[Task goal] According to the text on mask and coast erosion, which kernel is used by default to smooth the data?

The erosion process:

1. Smooth the data (using Shapiro kernel by default)
2. Fill NaN values with smoothed values
3. Repeat for specified number of iterations

You can also erode until a specific mask is satisfied:

.. ipython:: python

    # Define a target mask (True = should remain masked)
    target_mask = xr.DataArray(
        np.zeros((50, 70), dtype=bool),
        dims=('y', 'x')
    )
    target_mask.values[25:27, 35:37] = True  # Keep small region masked

    # Erode until only target_mask regions remain masked
    eroded = xoa.filter.erode_mask(data_with_mask, until=target_mask)

Coast erosion
-------------

The :func:`~xoa.filter.erode_coast` function is specialized for horizontal
(geographic) dimensions and automatically identifies X and Y dimensions:

.. ipython:: python

    # Create data with land mask
    lon = xr.DataArray(np.linspace(-10, 0, 70), dims='lon')

[Data block]
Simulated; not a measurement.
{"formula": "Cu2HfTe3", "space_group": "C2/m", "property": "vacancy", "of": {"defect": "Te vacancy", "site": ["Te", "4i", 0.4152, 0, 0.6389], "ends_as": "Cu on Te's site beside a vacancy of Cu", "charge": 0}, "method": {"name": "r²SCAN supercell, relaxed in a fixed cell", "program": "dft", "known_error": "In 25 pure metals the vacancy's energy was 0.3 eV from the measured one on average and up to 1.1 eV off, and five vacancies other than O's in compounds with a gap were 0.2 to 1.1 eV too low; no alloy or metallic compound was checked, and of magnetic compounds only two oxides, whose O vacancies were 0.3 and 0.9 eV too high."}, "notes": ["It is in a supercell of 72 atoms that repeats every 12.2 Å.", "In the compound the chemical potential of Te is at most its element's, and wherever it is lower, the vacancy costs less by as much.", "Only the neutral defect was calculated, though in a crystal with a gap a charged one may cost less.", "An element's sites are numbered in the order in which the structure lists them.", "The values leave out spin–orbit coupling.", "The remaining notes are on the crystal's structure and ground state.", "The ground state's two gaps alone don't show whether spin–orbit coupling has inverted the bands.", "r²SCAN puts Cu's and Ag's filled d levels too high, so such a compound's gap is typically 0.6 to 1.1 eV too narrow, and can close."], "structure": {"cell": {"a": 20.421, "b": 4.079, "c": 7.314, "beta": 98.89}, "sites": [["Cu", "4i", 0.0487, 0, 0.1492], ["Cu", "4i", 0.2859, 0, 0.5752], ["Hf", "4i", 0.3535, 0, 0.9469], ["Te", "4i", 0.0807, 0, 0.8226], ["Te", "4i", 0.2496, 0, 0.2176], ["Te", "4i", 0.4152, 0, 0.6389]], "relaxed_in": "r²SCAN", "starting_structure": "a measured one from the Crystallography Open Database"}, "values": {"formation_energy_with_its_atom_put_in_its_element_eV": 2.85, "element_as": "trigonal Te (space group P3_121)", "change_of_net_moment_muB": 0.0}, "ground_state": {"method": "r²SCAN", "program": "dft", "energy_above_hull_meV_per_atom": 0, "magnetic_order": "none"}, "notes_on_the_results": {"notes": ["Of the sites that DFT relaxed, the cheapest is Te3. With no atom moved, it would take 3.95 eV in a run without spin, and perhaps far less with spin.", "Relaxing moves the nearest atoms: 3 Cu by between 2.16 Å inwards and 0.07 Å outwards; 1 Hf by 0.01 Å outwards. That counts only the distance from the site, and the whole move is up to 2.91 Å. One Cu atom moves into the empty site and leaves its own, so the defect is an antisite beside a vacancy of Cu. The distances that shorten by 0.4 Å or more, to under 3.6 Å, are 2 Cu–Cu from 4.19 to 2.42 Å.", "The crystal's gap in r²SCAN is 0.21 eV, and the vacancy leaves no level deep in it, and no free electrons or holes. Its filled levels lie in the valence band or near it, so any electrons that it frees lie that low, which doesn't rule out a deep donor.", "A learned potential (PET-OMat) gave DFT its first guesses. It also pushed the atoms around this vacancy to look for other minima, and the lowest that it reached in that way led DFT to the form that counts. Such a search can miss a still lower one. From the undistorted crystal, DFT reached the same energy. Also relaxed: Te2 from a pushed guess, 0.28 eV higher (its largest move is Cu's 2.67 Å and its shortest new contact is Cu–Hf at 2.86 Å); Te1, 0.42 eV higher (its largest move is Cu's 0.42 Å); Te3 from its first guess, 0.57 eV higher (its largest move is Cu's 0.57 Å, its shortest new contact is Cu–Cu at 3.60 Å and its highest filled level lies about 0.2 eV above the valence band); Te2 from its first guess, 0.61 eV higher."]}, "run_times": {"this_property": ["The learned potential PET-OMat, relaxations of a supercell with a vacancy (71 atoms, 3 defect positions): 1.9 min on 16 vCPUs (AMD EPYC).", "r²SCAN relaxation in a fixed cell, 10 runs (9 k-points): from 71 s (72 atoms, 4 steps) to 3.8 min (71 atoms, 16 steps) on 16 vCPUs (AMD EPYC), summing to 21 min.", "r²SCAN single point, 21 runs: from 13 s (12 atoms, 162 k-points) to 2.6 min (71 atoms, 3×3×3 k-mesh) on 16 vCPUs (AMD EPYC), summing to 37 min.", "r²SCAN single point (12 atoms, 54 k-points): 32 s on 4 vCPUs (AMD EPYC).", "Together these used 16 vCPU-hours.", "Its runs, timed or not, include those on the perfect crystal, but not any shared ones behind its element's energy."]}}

[Your response] The Shapiro kernel.